How many concurrent requests does a single Flask process receive?
Currently there is a far simpler solution than the ones already provided. When running your application you just have to pass along the threaded=True
parameter to the app.run()
call, like:
app.run(host="your.host", port=4321, threaded=True)
Another option as per what we can see in the werkzeug docs, is to use the processes
parameter, which receives a number > 1 indicating the maximum number of concurrent processes to handle:
- threaded – should the process handle each request in a separate thread?
- processes – if greater than 1 then handle each request in a new process up to this maximum number of concurrent processes.
Something like:
app.run(host="your.host", port=4321, processes=3) #up to 3 processes
More info on the run()
method here, and the blog post that led me to find the solution and api references.

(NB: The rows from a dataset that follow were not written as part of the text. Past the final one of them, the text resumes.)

Output of a DFT surrogate for materials that may not exist (not simulated directly)

an ML model of a learned potential gives a-As$_{17}$Ge$_{14}$Ga$_8$S$_{61}$ a mass per unit volume of 2.91 g/cc.

ML-r²SCAN+rVV10 predicts that Ti$_5$Si$_3$(10$\bar{1}$0)/MgO(100) (remark: this method failed a lab check) has a work of separation of 1.29 J/m2.

ML-r²SCAN+rVV10 predicts that the (0001) surface of Sc$_2$WO$_6$ [P$\bar{3}$1m] has an ionisation energy of 8.46 eV.

ML-DFT (r2SCAN) gives a neutral iron-site vacancy in Co$_2$FeW [Fm$\bar{3}$m] (Fe-rich regime) an energy of formation of 1.66 eV.

an ML model of a dielectric-dependent hybrid + spin-orbit coupling gives the PbZrO$_3$–KNbO$_3$ heterointerface, coherently strained to (001)-oriented SrTiO$_3$ (remark: this method failed a lab check) a conduction band step from PbZrO$_3$ to KNbO$_3$ of -1.22 eV.

ML-DFT (r2SCAN) predicts that amorphous Ge15Sb11Ni38S36 (remark: a learned potential made the glass) has a static relative permittivity ε$_r$ of 17.8.

ML-DFT (r2SCAN) predicts that the YIr/Si(001) contact, with segregated Te has an areal energy density of the interface of -0.07 J/m2.

ML-hybrid DFT (HSE06) gives GdSi$_3$N$_5$ [P2$_1$2$_1$2$_1$] an electronic dielectric constant of 4.66.

an ML model of a dielectric-dependent hybrid + spin-orbit coupling gives the AlGaO$_3$–LaSc$_{0.75}$Y$_{0.25}$O$_3$ heterointerface, coherently strained to (001)-oriented PbHf$_{0.75}$Ti$_{0.25}$O$_3$ (remark: this method failed a lab check) a conduction band step from AlGaO$_3$ to LaSc$_{0.75}$Y$_{0.25}$O$_3$ of 1.19 eV.

ML-DFT (r2SCAN) gives K2FeNb5O15 [P4/mbm] a K$_0$ of 187 GPa.

ML-DFT (r2SCAN) gives a-Zr$_7$Se$_{74}$Te$_{19}$ (remark: a learned potential made the glass) a static relative permittivity ε$_r$ of 15.4.

ML-r²SCAN+rVV10 predicts that RuGeS3 [P63/m] has a formation energy per atom of -0.44 eV/atom.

Output of a DFT surrogate (not calculations).

According to ML-r²SCAN+rVV10, a Cd2In6Sn2NP9(11-1) slab in C2 has a surface energy of 0.9 J m⁻².
According to ML-r²SCAN+rVV10, SrBiS2F in P4/nmm has a compression modulus of 58 GPa.
According to ML-DFT (r2SCAN), AgCuSb2Se4 in P21/m (at 300 K) has a lattice contribution to thermal conductivity in the isotopically pure limit of 0.7 W/mK.
At the ML-r²SCAN with hybrid band edges level, the a-Tm2Si2O7–4H-SiC interface (remark: a learned potential made the glass; this method failed a lab check; 4f levels left out) shows a conduction band step from 4H-SiC to Tm2Si2O7 of 1.6 eV.
At the ML-r²SCAN+rVV10 level, a Rh(001) coating on LaScO3(010) (orthorhombic perovskite structure) (remark: this method failed a lab check) shows an ideal work of separation of 1.7 J m⁻².
At the ML-DFT (r2SCAN) level, a PoGe4O10(112) slab in P-1 shows an ionisation energy of 7.6 eV.
At the ML model of a dielectric-dependent hybrid+SOC level, the interface of β-(Al0.75Ga0.25)2O3 with β-Ga2O3, strained to β-Al0.75In0.5Ga0.75O3 (001) (remark: this method failed a lab check) shows a valence band step from β-Ga2O3 to β-Al1.5Ga0.5O3 of -0.3 eV.
According to ML-r²SCAN+rVV10, a NaCa2ZrIr4O13(10-3) slab in P2_1/m has a surface energy of 1.7 J m⁻².
According to ML-DFT (r2SCAN), Cu9Ni6Sn2Pt10Rh in Immm has a compression modulus of 208 GPa.
According to an ML model of a dielectric-dependent hybrid+SOC, PbSnO3/BaTiO3 on GdScO3(001) (remark: this method failed a lab check) has a conduction band step from PbSnO3 to BaTiO3 of -0.2 eV.
According to ML-hybrid DFT (HSE06), a Li-for-Cd substitution (Li_Cd) in SrCdPF in P4/nmm (remark: further charges may be stable) has an acceptor level (0/-1) above E_v of 0.0 eV.
According to ML-DFT (r2SCAN), a Ca3MoO6(0001) slab in R-3 (from the bulk band edges) has an ionisation energy of 5.0 eV.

Surrogate-model predictions for possibly hypothetical materials (not simulated directly).

Calculations on Fm-3m Xe(100) on P63/mmc NiAs(10-10) with ML-r2SCAN+rVV10 (remark: this method failed a lab check) yield a work of separation of 0.21 J/m2.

{"formula": "non-crystalline Al-W-Hf-Zr-O (cation ratio Al:W:Hf:Zr = 47:44:5:4)", "xc": "ML-r2SCAN+rVV10", "remark": "a learned potential made the glass", "per-atom formation energy [eV per atom]": -2.70}
{"formula": "γ-Sr2GeSe4(010) on top of rhombohedral BiFeO3(11-20)", "xc": "ML-r2SCAN+rVV10", "remark": "this method failed a lab check", "ideal work of separation (W_sep) [J m-2]": 0.98}
{"formula": "fcc Ga", "case": "zinc dissolved at low concentration", "xc": "ML-r2SCAN", "solution energy relative to the elemental solute [eV]": 0.18}
{"formula": "Bi2Se3", "sg": "Pnma, orthorhombic", "case": "Si interstitial defect (Si_i)", "xc": "an ML model of the study of a defect (r2SCAN+rVV10, against HSE06's band edges)", "remark": "further charges may be stable", "defect formation energy at mid-gap under the most favorable growth conditions [eV]": 0.54}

Estimates from a network trained on simulations

* a-Si19Al13.4Sr4.8O62.8: ML-r²SCAN+rVV10 (remark: a learned potential made the glass) density 2.78 g/cc
* amorphous Fe58P22Nb20: ML-DFT (r2SCAN) (remark: a learned potential made the glass) density 7.35 g/cc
Estimates, from a fitted model

Each compound, then its ML-estimated bulk modulus [gigapascals]
Co₂LiBr₄ (space group #227): 26
NbYb₂B₃: 140
ErPH₄O₅: 52
AlGeO: 80
Cr3TaN: 250
Mg₀.₇₇Fe₀.₂₃O: 160
Ca₂N₃: 76
Mg₀.₅₂Fe₀.₄₈O (space group #225): 160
Estimates, from a fitted model

ML-estimated modulus of rigidity [gigapascals]:
Mo₂GeC: 100
Mn0.976Fe0.011B0.003Mg0.001CO3: 47
S₀.₁Co₀.₉: 75
Ta₄GaC₃: 140
Ti₆PPdC₄: 110
ZrY₂: 26
Al₀.₄₁₆In₀.₃₈₄Co₆.₃₂W₀.₈₈ (space group Pm3̄m): 90
TlMoP: 26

Note: on the Flask docs on the run()
methods it's indicated that using it in a Production Environment is discouraged because (quote): "While lightweight and easy to use, Flask’s built-in server is not suitable for production as it doesn’t scale well."
However, they do point to their Deployment Options page for the recommended ways to do this when going for production.
When running the development server - which is what you get by running app.run()
, you get a single synchronous process, which means at most 1 request is being processed at a time.
By sticking Gunicorn in front of it in its default configuration and simply increasing the number of --workers
, what you get is essentially a number of processes (managed by Gunicorn) that each behave like the app.run()
development server. 4 workers == 4 concurrent requests. This is because Gunicorn uses its included sync
worker type by default.
It is important to note that Gunicorn also includes asynchronous workers, namely eventlet
and gevent
(and also tornado
, but that's best used with the Tornado framework, it seems). By specifying one of these async workers with the --worker-class
flag, what you get is Gunicorn managing a number of async processes, each of which managing its own concurrency. These processes don't use threads, but instead coroutines. Basically, within each process, still only 1 thing can be happening at a time (1 thread), but objects can be 'paused' when they are waiting on external processes to finish (think database queries or waiting on network I/O).
This means, if you're using one of Gunicorn's async workers, each worker can handle many more than a single request at a time. Just how many workers is best depends on the nature of your app, its environment, the hardware it runs on, etc. More details can be found on Gunicorn's design page and notes on how gevent works on its intro page.